[What is required]
Answer these questions from the article on wanting your old life back, which comes before the records.
1. What is the title of the article the writer wrote earlier that day?
2. According to the first tip, what should you stop telling yourself?
3. How long had J. been married when her husband cheated on her?

[Document extract]
"""
How do you cope when your new life has begun, yet all you want is your old life back? These ideas for starting over will help you see your new life differently, and perhaps even help you stop wanting to go back in time.

Earlier today, I wrote an article called When You’re Forced to Move to a New Home. Then I received an email from a friend who said she can’t move forward. Nothing will help her stop wanting her old life back, and she’ll never be happy without her ex-boyfriend.

And right there is your first tip for coping when you want your old life back! Stop telling yourself that you’ll never be happy in your new life. What you tell yourself has the power to control your mood, attitude, and even your future. If you keep saying that you want your old life back and you’ll never be happy again, then guess what? You’ll never be happy. It’s time to accept that your old life is over, and start moving into a new life.


Here’s a comment from a reader who wants her ex-husband back, even though he betrayed her:

“I was married for 12 years and pregnant with my second child when my husband cheated on me,” says J. on 3 Ways to Turn Your Life Around When Things Are Out of Control. “He left me for this woman. I divorced him and a year later met someone else. We are now married and I love him dearly. The problem is I long for my old life and marriage. I cry a lot and feel like I maybe got into my new relationship too quick. I don’t feel I will ever get over what happened to me.”
"""
[Data below]
"""
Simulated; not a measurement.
{"formula": "CaAl6(SO4)4(OH)12", "space_group": "R-3m", "property": "infrared spectrum", "method": {"name": "r²SCAN+rVV10, from the harmonic vibrations at Γ and the Born charges, with the response to a field in r²SCAN", "program": "dft", "known_error": "In our tests of r²SCAN on 200 measured infrared and Raman lines of 41 crystals, half of the frequencies were within 1.6% and nine in ten within 7%, soft ones worst, but no intensity was compared with a measurement."}, "notes": ["By symmetry, the optical modes are 18A1g + 25Eg, seen in Raman spectra alone; 18A2u + 25Eu, seen in infrared spectra alone; and 7A1u + 7A2g, seen in neither.", "Only a few kinds of bond are examined in naming a mode's motion, so it may also stretch others.", "The lines are at their harmonic, transverse frequencies. Stability away from Γ wasn't calculated. Intensities are areas, averaged over directions and for a mole of the formula as it's written. A relative one has the largest as 100, and is null where symmetry forbids the line. Brackets give the direction of the field that is absorbed. Only the main shares of the kinetic energy are given.", "Harmonic stretches of bonds to H lie several per cent above the real ones.", "The remaining notes are on the crystal's structure and ground state.", "The gap in r²SCAN+rVV10 is typically 20 to 30% too narrow, by our tests."], "values": {"infrared_active_lines": 43, "strongest_line_cm-1": 1089, "its_intensity_km_per_mol": 8258, "total_intensity_km_per_mol": 38497, "highest_polar_longitudinal_frequency_cm-1": 3668, "lines": [{"frequency_cm-1": 95, "symmetry": "Eg", "relative_intensity": null, "raman_active": true, "kinetic_energy": "O 56%, Al 26%, S 15%"}, {"frequency_cm-1": 101, "symmetry": "Eu (⊥ c)", "relative_intensity": 4, "raman_active": false, "kinetic_energy": "Ca 88%"}, {"frequency_cm-1": 121, "symmetry": "A1g", "relative_intensity": null, "raman_active": true, "kinetic_energy": "O 60%, Al 24%"}, {"frequency_cm-1": 126, "symmetry": "A2g", "relative_intensity": null, "raman_active": false, "kinetic_energy": "O 87%", "motion": "turns SO₄ groups"}, {"frequency_cm-1": 158, "symmetry": "A1u", "relative_intensity": null, "raman_active": false, "kinetic_energy": "O 84%, Al 15%", "motion": "turns SO₄ groups"}, {"frequency_cm-1": 161, "symmetry": "Eg", "relative_intensity": null, "raman_active": true, "kinetic_energy": "O 68%, S 20%", "motion": "shifts SO₄ groups"}, {"frequency_cm-1": 162, "symmetry": "Eu (⊥ c)", "relative_intensity": 0, "raman_active": false, "kinetic_energy": "O 67%, S 28%", "motion": "shifts SO₄ groups"}, {"frequency_cm-1": 175, "symmetry": "A2g", "relative_intensity": null, "raman_active": false, "kinetic_energy": "O 100%", "motion": "turns SO₄ groups"}, {"frequency_cm-1": 178, "symmetry": "Eg", "relative_intensity": null, "raman_active": true, "kinetic_energy": "O 70%, S 23%", "motion": "shifts SO₄ groups"}, {"frequency_cm-1": 194, "symmetry": "A2u (∥ c)", "relative_intensity": 3, "raman_active": false, "kinetic_energy": "Ca 87%"}, {"frequency_cm-1": 200, "symmetry": "Eu (⊥ c)", "relative_intensity": 0, "raman_active": false, "kinetic_energy": "O 67%, Al 21%"}, {"frequency_cm-1": 213, "symmetry": "A1u", "relative_intensity": null, "raman_active": false, "kinetic_energy": "O 95%", "motion": "turns SO₄ groups"}, {"frequency_cm-1": 219, "symmetry": "Eu (⊥ c)", "relative_intensity": 2, "raman_active": false, 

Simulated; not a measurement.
{"formula": "TaV5Pt2", "space_group": "P-4m2", "property": "relaxed structure and formation energy", "method": {"name": "r²SCAN", "program": "our DFT code", "known_error": "On magnetic metals in our tests, it missed measured formation enthalpies by 0.08 eV per atom and volumes by 2% on average. Its competing phases and elements may have used any of our builds. Put on one zero, their energies agreed within 0.13 meV per atom in nine of ten, but about one magnetic run in fifty ended in another state."}, "notes": ["A learned potential took the relaxation's first steps, and DFT finished it. No distortion of lower symmetry was looked for, except any that an order of spins or orbitals brings, so the crystal may be unstable against one.", "The values with spin–orbit coupling rest on a further run, with no atom moved and the spins started along c. All the others leave it out. In our tests on six compounds, our DFT code and VASP differed by 0.01 eV per atom on average in the coupling's effect on the formation energy.", "The hull is built from a list of measured and predicted phases of these elements, in the same method. Most of those were relaxed by a learned potential and then loosely by DFT, which in a few left the potential's cell as it was.", "In our tests the cohesive energies of 22 transition metals missed by 0.4 eV per atom on average, and a compound carries its elements' errors in proportion.", "The states at the Fermi level are averaged over about 0.1 eV.", "A label such as V1 counts that element's sites, in the structure's order.", "The formation energy is relative to bcc Ta, bcc V and fcc Pt.", "Our list of phases has no other structure of this formula, so none was compared.", "r²SCAN can give a metal moments that are too large, or that the real one lacks, and can choose the wrong order."], "structure": {"cell": {"a": 4.854, "c": 4.917}, "sites": [["Ta", "1a", 0, 0, 0], ["V", "1d", 0, 0, 0.5], ["V", "4k", 0.2489, 0.5, 0.2565], ["Pt", "2g", 0, 0.5, 0.7475]], "relaxed_in": "r²SCAN", "before_relaxation": {"source": "a calculated one from the Open Quantum Materials Database", "space_group": "P-4m2", "cell": {"a": 4.835, "c": 4.913}, "sites": [["Ta", "1a", 0, 0, 0], ["V", "1d", 0, 0, 0.5], ["V", "4k", 0.2505, 0.5, 0.2544], ["Pt", "2g", 0, 0.5, 0.7448]]}}, "values": {"formation_energy_eV_per_atom": -0.476, "energy_above_hull_meV_per_atom": 10, "cohesive_energy_eV_per_atom": 5.81, "band_gap_eV": 0.0, "states_at_fermi_level_per_eV_per_atom": 0.89, "unenhanced_sommerfeld_coefficient_mJ_per_K2_per_mol_of_atoms": 2.09, "density_g_per_cm3": 11.84, "volume_Å3_per_atom": 14.48, "magnetic_order": "antiferromagnetic", "kind_of_order_is_decided_in_this_method": true, "net_moment_μB_per_formula_unit": 0.0, "formation_energy_with_spin_orbit_eV_per_atom": -0.488, "band_gap_with_spin_orbit_eV": 0.0, "states_at_fermi_level_with_spin_orbit_per_eV_per_atom": 0.92, "dimensions_of_bonding": 3, "is_polar": false, "nearest_neighbours_Å": {"V–V": 2.42, "Ta–V": 2.46, "V–Pt": 2.7}, "neighbours": {"Ta": "10 V (2 at 2.46 and 8 at 2.99 Å) and 4 Pt at 2.73 Å", "V1": "2 Ta at 2.46 Å (180° apart), 4 Pt at 2.71 Å and 8 V at 2.96 Å", "V2": "8 V (2 at 2.42 to 2.44 and 6 at 2.95 to 3.06 Å), 4 Pt (1 at 2.70, 2 at 2.72 and 1 at 2.78 Å) and 2 Ta at 2.99 Å", "Pt": "10 V at 2.70 to 2.78 Å and 2 Ta at 2.73 Å [icosahedron]"}, "lowest_mixture_of_other_formulas": [{"formula": "V3Pt", "space_group": "Pm-3n", "share_of_atoms": 0.833, "formation_energy_eV_per_atom": -0.492, "structure_is_from": "the Materials Project"}, {"formula": "Ta3Pt", "space_group": "Pm-3n", "share_of_atoms": 0.167, "formation_energy_eV_per_atom": -0.46, "structure_is_by_analogy": true}], "energy_above_that_mixture_meV_per_atom": 10}, "run_times": {"relaxation_and_ground_state": ["The learned potential PET-OMat, first guess at the structure, which DFT may not use (8 atoms): 12 s on 4 vCPUs (AMD EPYC).", "Our DFT code, r²SCAN single point, 11 runs (8 atoms): from 12 s (360 k-points, light settings) to 46 s (700 k-points, spin-polarised) on 4 vCPUs (AMD EPYC), summing to 4.9 min.", "Our DFT code, r²SCAN single point, 8 runs (spin-polarised): from 14 s (8 atoms, 360 k-points, light settings) to 61 s (16 atoms, 200 k-points, light settings) on 16 vCPUs (AMD EPYC), summing to 4.0 min.", "Our DFT code, r²SCAN relaxation, 4 runs (8 atoms, 320 k-points, spin-polarised): from 15 s (5 steps) to 23 s (6 steps) on 16 vCPUs (AMD EPYC), summing to 76 s.", "Our DFT code, r²SCAN single point, 2 runs (16 atoms, spin-polarised, light settings): 62 s (200 k-points) and 88 s (180 k-points) on 16 vCPUs (AMD EPYC).", "Our DFT code, r²SCAN single point, 2 runs (16 atoms, 196 k-points, spin-polarised, light settings): 3.2 to 3.5 min each on 4 vCPUs (AMD EPYC).", "Our DFT code, r²SCAN single point with band energies (8 atoms, 700 k-points, bands at 497 k-points, spin-polarised): 50 s on 16 vCPUs (AMD EPYC).", "Our DFT code, r²SCAN single point with density of states (8 atoms, 216 k-points, 1,728-point k-mesh for the density of states, spin-polarised): 30 s on 16 vCPUs (AMD EPYC).", "Our DFT code, r²SCAN+SOC single point with density of states (8 atoms, 216 k-points, 1,728-point k-mesh for the density of states): 75 s on 16 vCPUs (AMD EPYC).", "Together these used 3.5 vCPU-hours."]}}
"""
[Task solution]
1. When You're Forced to Move to a New Home
2. That you'll never be happy in your new life
3. 12 years